K-Means clustering is an ML algorithm that is used to divide some data into clusters. Here, K means the number of clusters in which we want to divide the data into. In this edition, we, at Oodles, an experiential Artificial Intelligence Development Company, provide a step-by-step guide to implementing K-means clustering in Node.js for larger unlabeled data.

*Picture Source: en.wikipedia.org/wiki/K-means_clustering*

- Randomly select K data points to be the center point for clusters.

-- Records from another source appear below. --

Crystal	Space group	Case	Theory	Remark	Result
wz-CoO(0001) with 5.7 bridging OH nm⁻², as a model of the native oxide on cobalt	-	reaction MoOF4 → MoOF3* + F*, surface cell area 1.40 nm²	optB88-vdW//r²SCAN+rVV10	r2SCAN+rVV10 missed its lab check on barriers; a higher saddle may lie on the way; other bonds change too; this method nearly closes the oxide's gap	transition-state energy relative to the separated reactants -2.08 eV
alpha-Si3N4	P31c	La on Si's site, on the 6c site with 4 N neighbours at a mean 1.74 Å	r²SCAN with HSE06 band edges	less sure for a partly filled d or f shell; a charge may not be stable; an unsure finite-size correction; the carriers may be the host's own; the host's gap may be too narrow; this method missed its lab check	(3+/2+) charge transition level above the VBM 0.20 eV; (3+/2+) charge transition level below the CBM 5.93 eV
gas-phase reaction Ir(MeCp)(chd) → Ir(MeCp) + chd	-	chd: 1,3-cyclohexadiene	a collision-limit estimate on ωB97M-V//PBE0-D3(BJ)	not checked against measurements	upper bound on log10(k∞/s⁻¹) at 200 °C -29.1; upper bound on log10(k∞/s⁻¹) at 300 °C -20.3; upper bound on log10(k∞/s⁻¹) at 400 °C -14.2
bixbyite In₂O₃	No. 206	Auᵢ migration, path: the lowest for long-range travel, charge +3	r2SCAN meta-GGA	not checked against measurements	migration barrier at a hydrostatic volumetric strain of -1.5% 1.409 eV; migration barrier at a hydrostatic volumetric strain of +1.5% 1.394 eV; E_m at -2% biaxial (001) in-plane strain, most favourable orientation 1.370 eV; E_m at +2% biaxial (001) in-plane strain, most favourable orientation 1.323 eV; E_m under [110] uniaxial stress at -1% strain (most favourable orientation) 1.392 eV; E_m under [110] uniaxial stress at +1% strain (most favourable orientation) 1.402 eV
amorphous Al₂O₃ surface with an OH density of 7.2 nm⁻²	-	reaction O-H* + MoCp2H2 → O-MoH(C5H5)2* + H2 (MoCp2H2 = bis(cyclopentadienyl)dihydridomolybdenum), at a gas pressure of 10 Pa, in a 1.11 nm² simulation cell	transition-state theory on HSE06-D3(BJ)//r²SCAN+rVV10	r2SCAN+rVV10 missed its lab check on sticking probabilities; one patch of a glass that a learned potential made; the slab has a lower form; with estimated vibrations	lg(r_net / s⁻¹) per site, competing pathways excluded, T = 150 °C -18.9; lg(r_net / s⁻¹) per site, competing pathways excluded, T = 250 °C -15.2; lg(r_net / s⁻¹) per site, competing pathways excluded, T = 350 °C -12.9; lg(r_net / s⁻¹) per site, competing pathways excluded, T = 450 °C -11.2
the gas-phase dissociation Ru(allyl)2(cod) → Ru(allyl)2 + cod	-	cod: 1,5-cyclooctadiene	B2GP-PLYP-D3(BJ)//ωB97X-D3(BJ)	not checked against measurements; a ground state's spin is unsure	bond dissociation energy at 0 K 2.84 eV
Si nitride Si-N scission by HF (Si(NH₂)₃-N(SiH₃)₂ cluster, aqueous phase)	-	associative pathway, 3 additional explicit waters, etchant concentration 1 mol/L	ωB97M-V/SMD//B3LYP-D4	this method missed its lab check	electronic energy of INT3 (adduct) relative to the separated reactants -132.7 kJ/mol; electronic energy of the fourth transition state relative to the separated reactants (2 H transfers) -50.4 kJ/mol; electronic energy change from the separate reactants to the fourth intermediate (adduct) -73.0 kJ/mol; ΔE_el(TS5, Si–N cleavage) vs. separated reactants -69.1 kJ/mol; electronic energy of the product complex relative to the isolated reactants -141.8 kJ/mol
zinc-blende InAs	No. 216	F interstitial (Fᵢ), defects of charge -1, ignoring scattering from mobile carriers	PBEsol (partly with r²SCAN force constants) + T-matrix and Boltzmann transport	the same calculation in r2SCAN missed its lab check on dopants that give free carriers; the defect's scattering is probably a little low; the host's gap nearly or wholly closes in this functional	defect concentration giving Δκ_L/κ_L,0 = −10% at 300 K 2e+19 cm^-3; defect concentration giving Δκ_L/κ_L,0 = −50% at 300 K 4e+20 cm^-3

Then, iterate over all the data points and assign each data point to the nearest cluster.
- After assigning every data point to a cluster, calculate the mean of every data point in a cluster, and recluster the data points to that mean.
- We need to repeat Step 2 until reclustering data points to the calculated mean doesn't affect the data points anymore.
- Now, this won't guarantee us the expected results. For getting better results we need to perform these steps (from Step1 to Step3) at least a number of times.

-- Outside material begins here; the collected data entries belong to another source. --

Computed values

Stillinger-Weber (force field) gives Cd2Zn3S3Se2 (space group R3m) a C44 of 31.32 GPa.
SevenNet-l3i5 (machine-learned potential) gives PdCoOS (space group #160) a C44 of 15.12 GPa, a ν$_{H}$ of 0.392, a longitudinal sound speed in the polycrystalline material of 5.269 km s⁻¹, a shear sound speed (polycrystalline) of 2.223 km s⁻¹ and an elastic Debye temperature θ$_{D}$ of 316.3 K.
PET-OMat-S (machine-learned potential) gives Cs2LiInCl6 (space group P4/mmm) a C44 of 9.19 GPa.
SevenNet-l3i5 (machine-learned potential) predicts that Dy$_{2}$CF$_{2}$ (space group #164) has a C44 of 49.83 GPa, a ν$_{H}$ of 0.304, a longitudinal sound speed in the polycrystalline material of 4.598 km s⁻¹, a shear sound speed (polycrystalline) of 2.440 km s⁻¹ and an elastic Debye temperature θ$_{D}$ of 329.5 K.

DFT results

| Crystal | Space group | Case | Functional | Remark | Result |
|---|---|---|---|---|---|
| Cs₂MnTe₂ | C2/c, No. 15 | Cu-on-Mn substitution (Cu_Mn), 1/6 substitution | r²SCAN+rVV10 | - | net spin magnetisation per cell 4 μ_B; largest atomic spin magnetic moment 4.346 μ_B |
| ordered Ge₁.₅Si₁.₅N₄ | Pm, No. 6 | neutral Si monovacancy (V_Si) (site 1 of 3), 28-atom simulation cell | mBJ | - | net spin magnetisation per cell 4 μ_B; largest atomic spin magnetic moment 0.619 μ_B |
| Zr₂TiSiO₈ | I-4m2, No. 119 | vanadium-on-Zr substitution (site 1 of 2), 1/6 substitution | PBE | doubtful | net spin magnetisation per cell 0.998 μ_B |
| Ga₃Te₂Se | C2/m, No. 12 | Cd-on-Ga substitution (Cd_Ga) (next to 1 Ga, 2 Se and 1 Te), 1/18 substitution | PBE+D3(BJ) | doubtful | net spin magnetisation per cell 0.250 μ_B; largest atomic spin magnetic moment 0.027 μ_B |
| tetragonal BaTiO₃ | - | neutral Ba monovacancy (V_Ba), 30-atom simulation cell | HSEsol | doubtful | net spin magnetisation per cell 2 μ_B |
| KBe₂BO₃F₂ | R32, No. 155 | Si-on-B substitution (Si_B), 1/4 substitution | PBEsol | - | net spin magnetisation per cell 1 μ_B; largest atomic spin magnetic moment 0.256 μ_B |
| CdZn₃S₂Se₂ | Cm, No. 8 | Cu-on-Zn substitution (Cu_Zn) (next to 4 Se), biaxially strained by +2.4% in the ordered crystal's own (11-20) plane, 1 out of 12 | PBEsol | doubtful | net spin magnetisation per cell 0.098 μ_B; largest atomic spin magnetic moment 0.031 μ_B |
| YSc₂N₃ | P-3m1, No. 164 | C-on-N substitution (C_N) (site 3 of 3), 16.7% C doping | SCAN | doubtful | net spin magnetisation per cell 0.109 μ_B; largest atomic spin magnetic moment 0.045 μ_B |
| YAl₃N₄ | Cm, No. 8 | C-on-N substitution (C_N) (site 3 of 8), 6.25% C doping | LDA | - | net spin magnetisation per cell 1 μ_B; largest atomic spin magnetic moment 0.625 μ_B |
| Si₂GeN₄ | P2₁/m, No. 11 | C-on-N substitution (C_N) (site 3 of 4), 1/16 substitution | PBE+D3(BJ) | - | net spin magnetisation per cell 1 μ_B; largest atomic spin magnetic moment 0.734 μ_B |
| ZrO2 | P42/nmc | Nb substituting for Zr, 1 in 8 | LDA | - | net spin magnetisation per cell 0.971 μ_B; largest atomic spin magnetic moment 0.407 μ_B |
| cubic InN | - | Mn-on-In substitution (Mn_In), 1/16 substitution | PBEsol | - | net spin magnetisation per cell 3.928 μ_B; largest atomic spin magnetic moment 3.167 μ_B |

K-means clustering is an effective machine learning algorithm for segmenting large unlabeled datasets to further apply predictive analytics services effectively.

Let's try to understand it more with the help of an example,

First, we will require * skmeans* npm package using which we can implement K Means Clustering algorithm.

**const** skmeans = require("skmeans");

Let's define our input,

**var** input_data = [**0**, **1**, **2**, **3**, **4**, **1000**, **1001**, **1002**, **1003**, **1004**, **2000**, **2001**, **2002**, **2003**, **2004**];

Lets create a model using this input data,

**var** skmeansModel = skmeans(input_data,**3**, 'kmpp', **1000000**);

Note, *skmeans* module accepts the following parameters:-

- The input data
- Total number of clusters (meaning the value of K)
- [Options Field] Algorithm for selecting the initial clusters
- [Options Field] An upper bound on the number of iterations

Let's test out the model,

`console.log(skmeansModel.test(`**10**).idx) // 1
console.log(skmeansModel.test(**11**).idx) // 1
console.log(skmeansModel.test(**1002**).idx) // 2
console.log(skmeansModel.test(**1002**).idx) // 2
console.log(skmeansModel.test(**2002**).idx) // 0
console.log(skmeansModel.test(**2002**).idx) // 0

Note,* skmeansModel.test(<data point>)* returns an object containing a key called *IDX* which is the assigned cluster.

As we can see, our cluster works perfectly with the given input data and K, i.e., the number of clusters. But in real life, problems won't be this easy and data won't be this simple and so small. One big challenge that we face during this approach is selecting a value of K for our model.

Choosing the value of K -

K is said to be optimal when,

- the total variation within each cluster is low (not the lowest), and
- it's not too big

A simple trick is to start with a small value of K, then start increasing its value. We should continue increasing its value until the reduction in variation is lower than before.

If we are able to perform K Mean Clustering right with the help of suitable parameters we can land on a set of Centroids, which can be used to divide our data points into K clusters with a suitable variance.